18. Sveriges Radio #28-34
These are selections from Radio Sweden. Godmorjon Varld is first, and while RS said it was comedy, it doesn't sound like it. It sounds like a Swedish "Morning Edition"; it could be all fake. If it is, that's pretty amazing. The second, can't remember the name: Funny. Song parodies, "cooler" sounding Swedish, and a part about drive-bys that's really funny but I don't feel like explaining now. Then a couple documentaries. I like the beginning, with the dramatic music and the thickened voice going "Du lyssna pa sveriges radio. Det har ar P3." You can totally understand it, and when you hear it, you're like, "oh THAT's how 'har' is really said!" Then: Mammas Nya Kille, which is just hilarious for so many reasons, partly because every now and then you catch some Swedish; then cuz of the guy who goes into English sentences all the time and you're wondering if he's supposed to be an American cuz he sounds all cocky; then the voices that they put on for the characters, which you laugh at even though you don't know what they're saying, but you do catch that they frequently address the host by name and pause before speaking. "Bengt..... Ja blah blah blah"

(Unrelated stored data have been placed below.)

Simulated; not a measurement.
{"property": "segregation of a dopant, solute or vacancy to a planar fault", "host": "AlN", "host_structure": "wurtzite", "fault": "inversion domain boundary of the type IDB* on (1 0 -1 0)", "guest": "interstitial Na, at a charge of +1", "series": ["Interstitials at the inversion domain boundary of the type IDB* on (1 0 -1 0) in wurtzite AlN"], "definition": "A segregation energy is that of the cell with the guest at a site, less that with it at the reference, 5.4 Å from the fault's middle. A negative one means that the fault binds the guest. The two elements change places across the boundary, and one side is shifted by c/2, so that as built no like atoms bond. The cell has a uniform background of opposite charge, and no free carriers. The record is for this charge alone, which needn't be the stable one.", "method": "r²SCAN, with plane waves and PAW, in a fixed periodic cell of 336 sites, in which the faults lie 19 Å apart and the guest 9.3 Å from its images. The learned potential PET-MAD, which knows no charge, relaxed 40 starts, in the empty spheres and bonds near the fault and far from it. r²SCAN relaxed every atom from 22 starts, among them the potential's lowest forms, shaken and without symmetry. The plane waves faded out smoothly about a cutoff of 510 eV, with Gaussian smearing of 0.01 eV, and energies are taken to zero width. The k-mesh was 2×2×1, shifted off Γ. The DFT code's search for lower electronic states ran on each final structure, and included magnetic ones. HSE06 and PBEsol repeated the main sites as single points on r²SCAN's structures, at 480 and 480 eV. The structures were scaled by 1.002 for PBEsol, which brings the pure host to that functional's own volume. There is no spin–orbit coupling, and no vibration or temperature. Neighbours are listed out to 2.30 Å, or to 1.22 times the nearest one's distance if that is more.", "known_errors": "No segregation energy has been checked against a measurement. Wider or longer cells moved ten guests' energies by 0.003 eV (3%) on average, and at most by 0.019. A search with about three times the starts, and harder shakes, changed one of 32 cases drawn at random by over 0.01 eV: an interstitial H, by 0.08. None of those guests had a lone pair.", "segregation_energy_on_the_lowest_site_found_in_the_fault's_own_layers_eV": {"r2SCAN": -1.25, "HSE06": -1.245, "PBEsol": -1.221}, "agreement": "The methods agree on the sign. They span 0.029, or 2% of their mean size.", "sites": [{"height_ang": 0.0, "segregation_energy_eV": {"r2SCAN": -1.25, "HSE06": -1.245, "PBEsol": -1.221}, "r2SCAN": {"neighbours_ang": "2 N at 2.120, 2 Al at 2.238, 4 N at 2.313, 4 Al at 2.522", "bader_charge_e": 0.77, "gap_on_a_mesh_that_misses_the_band_edges_eV": 4.85}}, {"height_ang": 0.0, "segregation_energy_eV": {"r2SCAN": 0.608}, "r2SCAN": {"neighbours_ang": "4 N at 2.108, 4 Al at 2.214, 2 N at 2.301, 2 Al at 2.498", "bader_charge_e": 0.75, "gap_on_a_mesh_that_misses_the_band_edges_eV": 4.77}}, {"height_ang": -2.25, "segregation_energy_eV": {"r2SCAN": -1.061}, "r2SCAN": {"neighbours_ang": "1 N at 2.121, 2 N at 2.240, 2 N at 2.263, 3 Al at 2.374, 2 Al at 2.462", "bader_charge_e": 0.78, "gap_on_a_mesh_that_misses_the_band_edges_eV": 4.86}}, {"height_ang": 2.67, "segregation_energy_eV": {"r2SCAN": 0.019}, "r2SCAN": {"neighbours_ang": "1 N at 2.077, 2 N at 2.107, 2 Al at 2.208, 1 Al at 2.236, 2 N at 2.292, 1 N at 2.330, 2 Al at 2.504", "bader_charge_e": 0.76, "gap_on_a_mesh_that_misses_the_band_edges_eV": 4.78}}, {"height_ang": -2.73, "segregation_energy_eV": {"r2SCAN": 0.055}, "r2SCAN": {"neighbours_ang": "1 N at 2.093, 2 N at 2.102, 1 Al at 2.192, 2 Al at 2.198, 2 N at 2.276, 1 N at 2.293, 1 Al at 2.506, 2 Al at 2.515", "bader_charge_e": 0.76, "gap_on_a_mesh_that_misses_the_band_edges_eV": 4.82}}, {"height_ang": 5.39, "segregation_energy_eV": {"r2SCAN": 0.025}, "r2SCAN": {"neighbours_ang": "3 N at 2.097, 3 Al at 2.201, 2 N at 2.293, 1 N at 2.307, 2 Al at 2.508, 1 Al at 2.521", "bader_charge_e": 0.76, "gap_on_a_mesh_that_misses_the_band_edges_eV": 4.89}}, {"height_ang": 5.4, "role": "the reference", "stands_at_eV": 0.0, "r2SCAN": {"neighbours_ang": "3 N at 2.098, 3 Al at 2.202, 2 N at 2.290, 1 N at 2.308, 2 Al at 2.511, 1 Al at 2.521", "bader_charge_e": 0.76, "gap_on_a_mesh_that_misses_the_band_edges_eV": 4.9}}, {"height_ang": -7.64, "segregation_energy_eV": {"r2SCAN": 0.198}, "r2SCAN": {"neighbours_ang": "1 N at 2.102, 4 N at 2.262, 1 Al at 2.354, 2 Al at 2.381, 2 Al at 2.466", "bader_charge_e": 0.78, "gap_on_a_mesh_that_misses_the_band_edges_eV": 4.95}}, {"height_ang": -8.09, "segregation_energy_eV": {"r2SCAN": 0.006}, "r2SCAN": {"neighbours_ang": "3 N at 2.097, 2 Al at 2.200, 1 Al at 2.205, 2 N at 2.291, 1 N at 2.308, 2 Al at 2.510, 1 Al at 2.522", "bader_charge_e": 0.76, "gap_on_a_mesh_that_misses_the_band_edges_eV": 4.96}}], "clean_fault_r2SCAN": {"energy_mJ_per_m2": 245, "expansion_along_the_normal_ang": 0.029, "volume_for_each_site_ang3": 10.42}, "perfect_crystal_r2SCAN": {"space_group": "P6_3mc (186)", "unstrained_cell_to_which_the_indices_refer": {"a_ang": 3.107, "b_ang": 3.107, "c_ang": 4.979, "alpha": 90.0, "beta": 90.0, "gamma": 120.0}, "bulk_modulus_at_fixed_shape_and_sites_GPa": 211, "unstrained_gap_eV": 4.91}, "structures_r2SCAN": {"about": "The atoms are those nearest the guest, in Å from it, with z along the fault's normal.", "cell_ang": [[9.321, 0.0, 0.0], [0.0, 9.958, 0.0], [0.0, 0.0, 37.73]], "at_a_height_of_0.0_ang": ["Na 0.000 0.000 0.000", "N 0.000 0.996 1.872", "N 0.000 -0.996 -1.872", "Al 0.000 1.001 -2.001", "Al 0.000 -1.001 2.001", "N -1.518 1.479 -0.925", "N 1.518 1.479 -0.925", "N 1.518 -1.479 0.925", "N -1.518 -1.479 0.925", "Al 1.591 1.671 1.017", "Al 1.591 -1.671 -1.017", "Al -1.591 1.671 1.017", "Al -1.591 -1.671 -1.017"], "at_the_reference": ["Na 0.000 0.000 0.000", "N 0.000 1.032 1.826", "N -1.579 1.029 -0.921", "N 1.579 1.029 -0.921", "Al -1.698 -0.975 -1.005", "Al 1.698 -0.975 -1.005", "Al 0.000 -0.972 1.978", "N -1.542 -1.445 0.882", "N 1.542 -1.445 0.882", "N 0.000 -1.449 -1.796", "Al -1.611 1.687 0.930", "Al 1.611 1.687 0.930", "Al 0.000 1.683 -1.876"]}, "run_times": ["r²SCAN relaxation of the perfect crystal, in the DFT code (4 atoms): 10 s on 8 vCPUs (AMD EPYC).", "a search of a boundary's structures on the learned potential PET-MAD (56 atoms): 50 s on 16 vCPUs (AMD EPYC).", "r²SCAN relaxation of a fault, with single points of it and of the perfect crystal, in the DFT code (56 atoms): 285 s on 16 vCPUs (AMD EPYC).", "a search of a guest's sites and forms on the learned potential PET-MAD (336 atoms): 558 s on 16 vCPUs (Intel Xeon).", "r²SCAN runs of the wide cell without a guest, in the DFT code, 2 runs (336 atoms): 16 to 100 s each on 16 vCPUs (AMD EPYC).", "r²SCAN relaxation and single point of a guest at one site, in the DFT code, 22 runs (337 atoms): 239 to 1,436 s each on 16 vCPUs (AMD EPYC, Intel Xeon).", "HSE06 single points on r²SCAN's structures, in the DFT code (337 atoms): 67 s on one H100.", "PBEsol search for the perfect crystal's volume, in the DFT code (4 atoms): 4 s on 8 vCPUs (AMD EPYC).", "PBEsol single points on r²SCAN's structures, in the DFT code, 2 runs (337 atoms): 266 to 422 s each on 16 vCPUs (Intel Xeon, Intel Xeon 6975P-C)."]}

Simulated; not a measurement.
{"material": "amorphous Si₇₉Zr₁₆Al₅ oxynitride with 46% N", "family": "silicate glasses and oxynitrides", "design": {"base": "Si", "second": "Al", "second_percent": 5, "third": "Zr", "third_percent": 16, "fourth": null, "fourth_percent": 0, "nitrogen": 46}, "nominal_atomic_percent": {"Al": 1.92, "N": 28.35, "O": 33.28, "Si": 30.32, "Zr": 6.14}, "method": "One cell of this glass, which learned potentials quenched from the melt and DFT then relaxed. One cell's values scatter about the glass's. Springs kept the hot anions from pairing. So fast a quench leaves more disorder than a real glass has, and the composition may really crystallise or unmix. VASP then calculated the cells in r²SCAN+rVV10 at one k-point, without spin. A learned potential proposes how the ions follow a strain or a field, and directions in which it slides are pinned. That can leave one cell's modulus a fifth too high. The moduli are Voigt's averages, an upper bound. Neighbours are counted within 1.32 times the cation's usual distance to its three nearest anions, and their means are over the cations. The mean bond length averages each kind of bond's median. The formation energy is from the elements' crystals and molecules, with no correction. The electrons' responses are plain r²SCAN's. The spectrum is of independent electrons on a finer mesh, with the empty bands raised by HSE06's shift. Tauc's line is fitted where α is 30,000 to 200,000 per cm, and no gap is given where it ends well below the cells' lowest transitions. The index is at 633 nm, from ε∞ in a finite field, with that spectrum's dispersion.", "check_against_measurements": {"summary": "Against measurements on dense films and bulk glasses of oxides and oxynitrides, this method's mean error, and its root-mean-square error in a change, were: density 1% low and 5% (45 cases); Young's modulus 18% low and 21% (29 cases); index 1% high and 3% (34 cases); dielectric constant κ 3% low and 37% (76 cases); Tauc gap 13% low and 23% (31 cases, and 1 with no value). Over amorphous materials of all sorts, they were 1% high and 2% for 50 bond lengths, and 1% high and 13% for 53 coordination numbers. No formation energy or thermal conductivity was compared.", "properties": {"density": {"bar": "met", "least_change_taken_as_resolved": "12%"}, "Young's modulus": {"bar": "missed, with an error in a change of 21% (23% among films), against a bar of 11% and 64% for predicting no change", "least_change_taken_as_resolved": "26%"}, "refractive index": {"bar": "missed, with an error in a change of 4.1% among films, against a bar of 3.5% and 19% for predicting no change", "least_change_taken_as_resolved": "7%"}, "dielectric constant κ": {"bar": "missed, with an error in a change of 37% (45% among films), against a bar of 15% and 90% for predicting no change", "least_change_taken_as_resolved": "45%"}, "Tauc gap": {"bar": "missed, with an error in a change of 23%, against a bar of 9% and 39% for predicting no change", "least_change_taken_as_resolved": "26%"}, "mean bond length": {"bar": "missed, with an error in a change of 2.7% among films, against a bar of 2% and 22% for predicting no change", "least_change_taken_as_resolved": "4%"}, "mean coordination number": {"bar": "missed, with an error in a change of 13% (15% among films), against a bar of 10% and 69% for predicting no change", "least_change_taken_as_resolved": "17%"}}}, "atoms_in_the_cell": {"Al": 2, "N": 28, "O": 33, "Si": 30, "Zr": 6}, "density_g_per_cm3": 3.174, "youngs_modulus_gpa": 148.125, "mean_coordination": 4.316, "mean_bond_length_angstrom": 1.803, "formation_energy_ev_per_atom": -2.148, "static_dielectric_constant": 8.237, "refractive_index": 1.871, "tauc_gap_ev": 3.912, "bulk_modulus_gpa": 102.804, "shear_modulus_gpa": 58.786, "electronic_dielectric_constant": 3.395, "hse06_gap_between_levels_at_gamma_ev": 3.736, "failures": [], "structure_from_the_learned_potential": {"cubic_cell_side_angstrom": 10.755, "positions_angstrom": {"Al": [[1.264, 1.359, 0.882], [9.311, 1.252, 5.879]], "N": [[7.654, 5.205, 9.593], [5.667, 6.155, 7.673], [3.29, 5.575, 3.408], [2.677, 5.746, 0.689], [0.695, 7.257, 7.454], [2.972, 1.122, 7.448], [0.088, 10.71, 0.717], [3.503, 2.505, 9.794], [9.953, 8.727, 2.8], [4.282, 10.64, 9.677], [0.726, 8.864, 9.333], [7.03, 3.736, 7.182], [8.517, 8.932, 0.815], [7.36, 8.619, 5.81], [1.534, 3.16, 0.705], [7.436, 10.496, 9.463], [6.739, 7.997, 9.439], [5.254, 2.006, 5.828], [0.421, 4.872, 5.929], [3.018, 6.748, 8.899], [1.362, 3.291, 8.386], [8.676, 6.157, 1.445], [8.702, 0.429, 2.407], [0.025, 2.277, 6.279], [9.035, 2.286, 4.387], [7.866, 1.021, 7.102], [7.462, 7.925, 3.284], [0.919, 4.789, 2.649]], "O": [[7.26, 5.903, 5.394], [2.85, 9.168, 7.717], [1.082, 7.413, 4.667], [9.954, 0.412, 8.856], [4.967, 4.733, 5.444], [5.71, 1.866, 8.477], [3.304, 6.487, 6.169], [5.116, 6.038, 10.332], [5.195, 7.25, 4.587], [4.726, 3.831, 1.466], [1.567, 0.775, 9.806], [5.717, 1.659, 0.45], [5.913, 9.533, 0.823], [3.667, 8.304, 0.212], [3.572, 10.353, 1.681], [9.476, 10.11, 5.461], [4.884, 2.087, 3.074], [1.55, 7.567, 2.193], [3.651, 4.407, 7.766], [2.452, 3.034, 4.571], [9.625, 7.245, 5.634], [5.123, 10.106, 7.142], [3.698, 0.269, 4.325], [10.173, 4.583, 0.009], [9.593, 4.262, 7.984], [6.347, 0.176, 4.129], [10.003, 2.851, 2.091], [1.6, 9.764, 3.528], [8.28, 2.479, 9.341], [9.135, 8.702, 7.771], [9.675, 6.849, 9.636], [7.3, 2.803, 2.205], [2.048, 1.388, 2.499]], "Si": [[6.367, 6.342, 9.292], [2.076, 6.049, 2.286], [10.292, 7.846, 8.595], [6.821, 7.346, 4.726], [8.995, 5.75, 10.653], [8.121, 3.919, 8.552], [9.029, 8.645, 6.129], [0.368, 6.582, 5.902], [8.39, 0.938, 8.785], [8.673, 2.078, 2.765], [0.166, 3.993, 1.322], [4.88, 1.527, 9.818], [3.795, 10.453, 7.976], [2.759, 10.753, 3.037], [3.675, 6.773, 10.54], [8.622, 7.661, 2.049], [4.37, 9.736, 0.398], [5.768, 2.635, 1.751], [4.113, 6.056, 4.77], [1.933, 8.031, 8.347], [6.472, 2.088, 7.039], [2.242, 1.879, 8.763], [9.605, 10.012, 1.597], [0.784, 8.371, 3.367], [7.188, 9.232, 10.578], [0.299, 10.432, 9.813], [3.932, 6.009, 7.604], [5.101, 1.102, 4.406], [0.148, 3.675, 7.224], [6.31, 5.085, 6.422]], "Zr": [[3.027, 3.539, 2.56], [7.943, 9.865, 3.86], [3.407, 2.888, 6.326], [2.542, 4.259, 9.883], [6.785, 9.325, 7.801], [0.177, 3.336, 4.478]]}}, "structure_relaxed_by_dft": {"cubic_cell_side_angstrom": 10.735, "positions_angstrom": {"Al": [[1.267, 1.367, 0.874], [9.307, 1.228, 5.882]], "N": [[7.633, 5.198, 9.566], [5.657, 6.131, 7.652], [3.279, 5.571, 3.411], [2.673, 5.731, 0.707], [0.696, 7.234, 7.45], [2.968, 1.123, 7.42], [0.098, 10.692, 0.719], [3.492, 2.506, 9.779], [9.928, 8.711, 2.796], [4.275, 10.626, 9.655], [0.728, 8.844, 9.321], [7.024, 3.721, 7.154], [8.516, 8.894, 0.796], [7.354, 8.593, 5.808], [1.525, 3.168, 0.723], [7.418, 10.482, 9.458], [6.718, 7.996, 9.405], [5.253, 1.995, 5.804], [0.442, 4.855, 5.91], [3.01, 6.709, 8.889], [1.338, 3.288, 8.395], [8.65, 6.129, 1.452], [8.671, 0.425, 2.378], [0.025, 2.28, 6.262], [8.998, 2.242, 4.39], [7.841, 0.981, 7.092], [7.45, 7.926, 3.282], [0.908, 4.809, 2.648]], "O": [[7.246, 5.885, 5.359], [2.853, 9.137, 7.709], [1.077, 7.419, 4.672], [9.942, 0.407, 8.838], [4.945, 4.721, 5.44], [5.695, 1.875, 8.458], [3.279, 6.474, 6.163], [5.109, 6.026, 10.311], [5.175, 7.25, 4.594], [4.728, 3.848, 1.463], [1.57, 0.782, 9.788], [5.712, 1.664, 0.446], [5.9, 9.505, 0.828], [3.646, 8.293, 0.184], [3.563, 10.322, 1.683], [9.482, 10.073, 5.464], [4.887, 2.078, 3.057], [1.56, 7.58, 2.195], [3.639, 4.382, 7.746], [2.449, 3.023, 4.544], [9.602, 7.195, 5.645], [5.112, 10.089, 7.108], [3.698, 0.259, 4.316], [10.136, 4.551, 0.006], [9.575, 4.282, 7.954], [6.348, 0.16, 4.123], [9.989, 2.863, 2.138], [1.57, 9.78, 3.538], [8.274, 2.477, 9.309], [9.118, 8.679, 7.766], [9.657, 6.828, 9.632], [7.297, 2.819, 2.193], [2.057, 1.395, 2.482]], "Si": [[6.355, 6.34, 9.266], [2.069, 6.057, 2.297], [10.275, 7.824, 8.593], [6.801, 7.341, 4.713], [8.965, 5.724, 10.635], [8.108, 3.919, 8.523], [9.019, 8.605, 6.125], [0.381, 6.558, 5.897], [8.375, 0.93, 8.776], [8.646, 2.064, 2.766], [0.158, 3.999, 1.334], [4.864, 1.53, 9.799], [3.784, 10.437, 7.951], [2.751, 0.004, 3.03], [3.669, 6.755, 10.531], [8.605, 7.638, 2.045], [4.359, 9.719, 0.392], [5.764, 2.645, 1.743], [4.093, 6.052, 4.764], [1.936, 8.003, 8.345], [6.461, 2.075, 7.021], [2.237, 1.88, 8.732], [9.586, 9.989, 1.58], [0.777, 8.373, 3.368], [7.174, 9.213, 10.559], [0.306, 10.413, 9.8], [3.924, 5.986, 7.588], [5.1, 1.091, 4.387], [0.155, 3.676, 7.209], [6.302, 5.069, 6.398]], "Zr": [[3.018, 3.549, 2.534], [7.959, 9.858, 3.859], [3.42, 2.891, 6.287], [2.529, 4.258, 9.873], [6.782, 9.336, 7.777], [0.152, 3.319, 4.448]]}}, "run_times": ["melt and quench on the learned potential PET-MAD-S 1.6, 6 runs (99 atoms): 2,876 to 6,557 s each on 4 vCPUs (AMD EPYC, Intel Xeon).", "r²SCAN+rVV10 relaxation in VASP, 6 runs (99 atoms): 186 to 415 s each on 16 vCPUs (AMD EPYC, Intel Xeon).", "r²SCAN response to a field in VASP, 4 runs (99 atoms): 745 to 1,683 s each on 16 vCPUs (AMD EPYC, Intel Xeon).", "r²SCAN+rVV10 force constants in VASP, 4 runs (99 atoms): 307 to 394 s each on 16 vCPUs (Intel Xeon).", "r²SCAN+rVV10 elastic constants in VASP, 5 runs (99 atoms): 519 to 635 s each on 16 vCPUs (AMD EPYC, Intel Xeon).", "HSE06 levels in VASP, 4 runs (99 atoms): 101 to 178 s each on 16 vCPUs (AMD EPYC, Intel Xeon).", "r²SCAN optical spectrum in VASP, 4 runs (99 atoms): 410 to 584 s each on 16 vCPUs (AMD EPYC, Intel Xeon).", "r²SCAN+rVV10 elastic constants in VASP, with no result: 1,055 s on 16 vCPUs (AMD EPYC)."]}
so that may be their error. At 50 °C that gas's vapour pressure is about 1e-21 Pa in rev-vdW-DF2, 1e-30 Pa in r²SCAN+rVV10, 1e-22 Pa in optB88-vdW and 1e2 Pa in RPBE. Whether rev-vdW-DF2 has a window rests on which adsorbates are assumed to crowd each other.", "rev-vdW-DF2": {"outcomes": {"50 to 275 °C": "unlimited growth, with solid C favoured", "300 °C": "self-limited growth", "325 to 550 °C": "unlimited growth, with solid C favoured", "575 to 650 °C": "etching"}, "°C": [100, 150, 200, 250, 300, 350, 400], "Ir in a cycle": [62, 960, 130, 100, 13, 11, 60], "Ir from the precursor alone, with no sink for its carbon": [54, 0, 0, 0.051, 1.6, 8.5, 66], "Ir from the precursor alone, if its residues can form solids, and its carbon graphite, with no barrier": [54, 0, 0, 0.053, 13, 11, 72], "still_changing_in_the_last_cycle": "50 °C", "C left in broken ligands by its first dose": [9.6, 9.9, 16, 16, 13, 11, 11]}, "r²SCAN+rVV10": {"outcomes": {"50 to 325 °C": "unlimited growth, with solid C favoured", "350 °C": "self-limited growth", "375 to 650 °C": "unlimited growth, with solid C favoured"}, "°C": [100, 150, 200, 250, 300, 350, 400], "Ir in a cycle": [26, 570, 5700, 42000, 520, 19, 34], "Ir from the precursor alone, with no sink for its carbon": [18, 380, 4000, 0.007, 0.65, 4.2, 29], "Ir from the precursor alone, if its residues can form solids, and its carbon graphite, with no barrier": [18, 380, 4000, 0.54, 1000, 22, 53], "still_changing_in_the_last_cycle": "50 to 75 °C", "C left in broken ligands by its first dose": [10, 10, 10, 11, 16, 13, 13]}, "optB88-vdW": {"outcomes": {"50 to 75 °C": "unlimited growth, with solid C favoured", "100 °C": "self-limited growth", "125 to 275 °C": "unlimited growth, with solid C favoured", "300 °C": "self-limited growth", "325 to 625 °C": "unlimited growth, with solid C favoured", "650 °C": "etching"}, "°C": [100, 150, 200, 250, 300, 350, 400], "Ir in a cycle": [14, 360, 440, 380, 27, 11, 44], "Ir from the precursor alone, with no sink for its carbon": [0.028, 0, 0, 0.026, 2.8, 12, 47], "Ir from the precursor alone, if its residues can form solids, and its carbon graphite, with no barrier": [0.028, 0, 0, 0.026, 9.5, 11, 44], "C left in broken ligands by its first dose": [9.1, 9.0, 15, 16, 13, 11, 11]}, "RPBE": {"outcomes": {"50 °C": "etching, with solid C favoured", "75 to 125 °C": "etching", "150 to 200 °C": "etching, with solid C favoured", "225 to 650 °C": "etching"}, "°C": [100, 150, 200, 250, 300, 350, 400], "Ir in a cycle": [-6600000, -6200000, -5800000, -5500000, -5300000, -5100000, -4900000], "Ir from the precursor alone, with no sink for its carbon": [0, 0, 0, 0.2, 1.9, 6.4, 9.0], "Ir from the precursor alone, if its residues can form solids, and its carbon graphite, with no barrier": [0, 0, 0, 0.25, 4.7, 13, 70], "C left in broken ligands by its first dose": [8.2, 9.7, 9.9, 9.7, 9.6, 10, 11]}, "rev-vdW-DF2, if every adsorbate crowds every other": {"50 to 150 °C": "no growth of Ir, with solid IrO2 favoured", "175 to 575 °C": "unlimited growth, with solid C favoured", "600 to 650 °C": "etching"}}, "one_simulated_cycle": {"about": "Cycle 3 of rev-vdW-DF2's simulation at 300 °C, on each nm². Only the largest amounts are given.", "doses": [{"dose": "Ir(CH2CHCH2)3", "gases_given_off_less_taken_up": {"CH2CCH2(g)": 21, "H2(g)": 14, "Ir(CH2CHCH2)3(g)": -13, "CH3CHCH2(g)": 13, "C2H2(g)": 2.5}, "left_after_its_purge": {"C2*": 3.0, "CHCHC*": 2.2, "H*": 0.3, "CHC*": 0.23, "CHCC*": 0.094}}, {"dose": "O3", "gases_given_off_less_taken_up": {"O2(g)": 20000000, "O3(g)": -14000000, "CO2(g)": 13, "H2O(g)": 2.5, "IrO3(g)": 0.02}, "left_after_its_purge": {"IrO3*": 2.4, "IrO2*": 1.4, "O*": 1.2}}, {"dose": "H2", "gases_given_off_less_taken_up": {"H2(g)": -11, "H2O(g)": 11}, "left_after_its_purge": {}}]}, "simulated_window_up_to_400_°C": {"rev-vdW-DF2": "300 °C", "r²SCAN+rVV10": "350 °C", "optB88-vdW": "100 and 300 °C", "RPBE": "none", "agreement": "The functionals disagree on whether there is one.", "rev-vdW-DF2, if every adsorbate crowds every other": "none", "what the precursor's own deposition leaves of each window if its carbon can also become graphite with no barrier": {"rev-vdW-DF2": "none", "r²SCAN+rVV10": "none", "optB88-vdW": "100 °C"}, "caveat": "Within rev-vdW-DF2's window, a long dose of the precursor by itself favours solid C. It might go on decomposing on that solid, which the model can't show, so a real window may end far lower.", "solids_within_a_cycle": "At 300 °C rev-vdW-DF2 favours solid C after Ir(CH2CHCH2)3, by 1.25 eV an atom; and IrO2 after O3, by 1.06 eV an atom. The model keeps such atoms on top, for another dose to remove, so a real film may be less pure, or that solid."}}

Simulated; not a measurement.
{"formula": "HfO2", "space_group": "P4_2/nmc", "property": "a dopant's or impurity's charge states, levels and formation energy", "of": {"defect": "interstitial C"}, "series": ["Guests between the atoms in HfO2 (P4_2/nmc)", "C between the atoms in different crystals"], "results": {"r²SCAN": {"method": {"name": "r²SCAN supercell at one k-point, searched from several starting structures in PBEsol, corrected for its size, and set against HSE06's band edges, with the energies of the states that are stable or nearly so from a larger supercell of 144 atoms", "program": "VASP 6.6.1 for the supercells and the alignment of the band edges, and our DFT code for the host's permittivities, gap in HSE06 and competing phases, with our own scripts for the search, the relaxations and the size correction", "known_error": "As it's run here, against 10 measured levels of interstitials (all in Si or Ge), this method was 0.08 eV off on average, or 7% of the gap (18% at worst), where guessing mid-gap is 27% off. Any that it didn't find in the gap (2) count as at its edge. That passed our mark. The tests of the method as it's run here weren't blind: the calculation, and our rules for which values count, were refined after results on those cases had been seen, though nothing was fitted to them. Formation energies were checked only for 8 interstitial 3d metals in Si, and were 0.43 eV (16%) from measured ones on average, and mostly too low.", "formation_energies": "They are VASP's, all lowered by 0.18 eV, which is our DFT code's difference from it on single points at a charge of +4, each with its own elements. That is because VASP's PAW files here are lighter. At a charge of 0 the shifted energy still lies about 0.26 eV below our DFT code's."}, "values": {"host_band_gap_in_HSE06_eV": 6.37, "stable_charges": [4, 2, 0], "further_charges_may_be_stable": true, "transition_levels": [{"charges": "+4/+2", "above_valence_band_eV": 3.41, "below_conduction_band_eV": 2.95}, {"charges": "+2/0", "above_valence_band_eV": 3.96, "below_conduction_band_eV": 2.41}], "formation_energy_with_fermi_level_at_valence_band_top_eV": {"+4": -8.45, "+3": -4.05, "+2": -1.62, "+1": 2.6, "0": 6.29}, "formation_energy_with_fermi_level_in_mid_gap_eV": 4.28, "growth_for_these_energies": {"favours_the_defect": "most", "chemical_potentials_from_elements_at_0_K_eV": {"C": 0.0}, "in_equilibrium_with": ["elemental C"]}, "capture_of_a_carrier": {"charge_before": 0, "captures": "hole", "zero_phonon_line_eV": 3.69, "relaxation_energy_eV": 1.35, "mean_phonon_energy_meV": 69, "huang_rhys_factor": null, "classical_barrier_to_nonradiative_capture_eV": 1.0, "emission_peak_if_radiative_eV": 2.33, "emission_width_at_300_K_eV": 0.77}}, "bader_charges": {"method": "Bader's partition of r²SCAN's density in our DFT code, on VASP's structures and spins, in units of e. They are usually much smaller than formal charges.", "by_the_cell's_charge": {"+4": {"guest": 2.05, "nearest_neighbours": [{"element": "O", "count": 4, "mean_charge": -1.24, "in_the_perfect_crystal": -1.37}]}, "+2": {"guest": 1.19, "nearest_neighbours": [{"element": "O", "count": 2, "mean_charge": -1.31, "in_the_perfect_crystal": -1.37}]}, "0": {"guest": -0.04, "nearest_neighbours": [{"element": "O", "count": 2, "mean_charge": -1.21, "in_the_perfect_crystal":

21. Winter Wonderland, hellogoodbye #40
I love this song. I love how it's sparsely and straightforwardly arranged, with the natural instruments playing counterpoint to the overdistorted voice we hear, and the natural, toy-sounding keyboard, with the very, very clear jingle bells. I like the vocal, but I don't believe for a moment that he's as sweet and innocent as his vocal. That said, he does do VERY well with the word nose in "though your nose gets a chilling." It really sounds like a little boy. That said, while his vocal is interesting, he's really not that GOOD, per se, as a singer. But then we need more singers that aren't tuned to death out there.
22. [speaking of tuned to death] Come Clean Rain, Hilary Duff #41
I like this song, it's like the songs I would listen to in high school. Pure candyfloss. It has its moments--at the beginning and in the bridge, when it does that beat speeding up thing and has some pitch variation in the echo of "rain fall." And the vocal is interesting, because you KNOW it's tuned to death but largely don't hear it. EXCEPT at the conjunction of the last two syllables of the song, where it's EXTREMELY evident, at begiiii----ning. Right at ning. I heard it the other day, and I can't believe I'd never noticed it before.
23. Karpe Diem, Swedish/Danish/or something Nordic rappers. two songs #42 & 42
From the very limited exposure I've had to Swedish rap, these guys sound so good. they seriously sound like a couple of young, tanned, golden haired guys you hope that Sweden is populated with. Admittedly, Swedish rap sounds really forking weird to Americans, just because it sounds strange, but these peeps do some cool production stuff with their songs. In the beginning of one, they sing a line from a Beyonce song, mentioning Beyonce by name. It's also kinda strange how they put these chorus effects on their voices. I just wonder if they'll still sound so good after their voices change.
And that's the community service beep for now!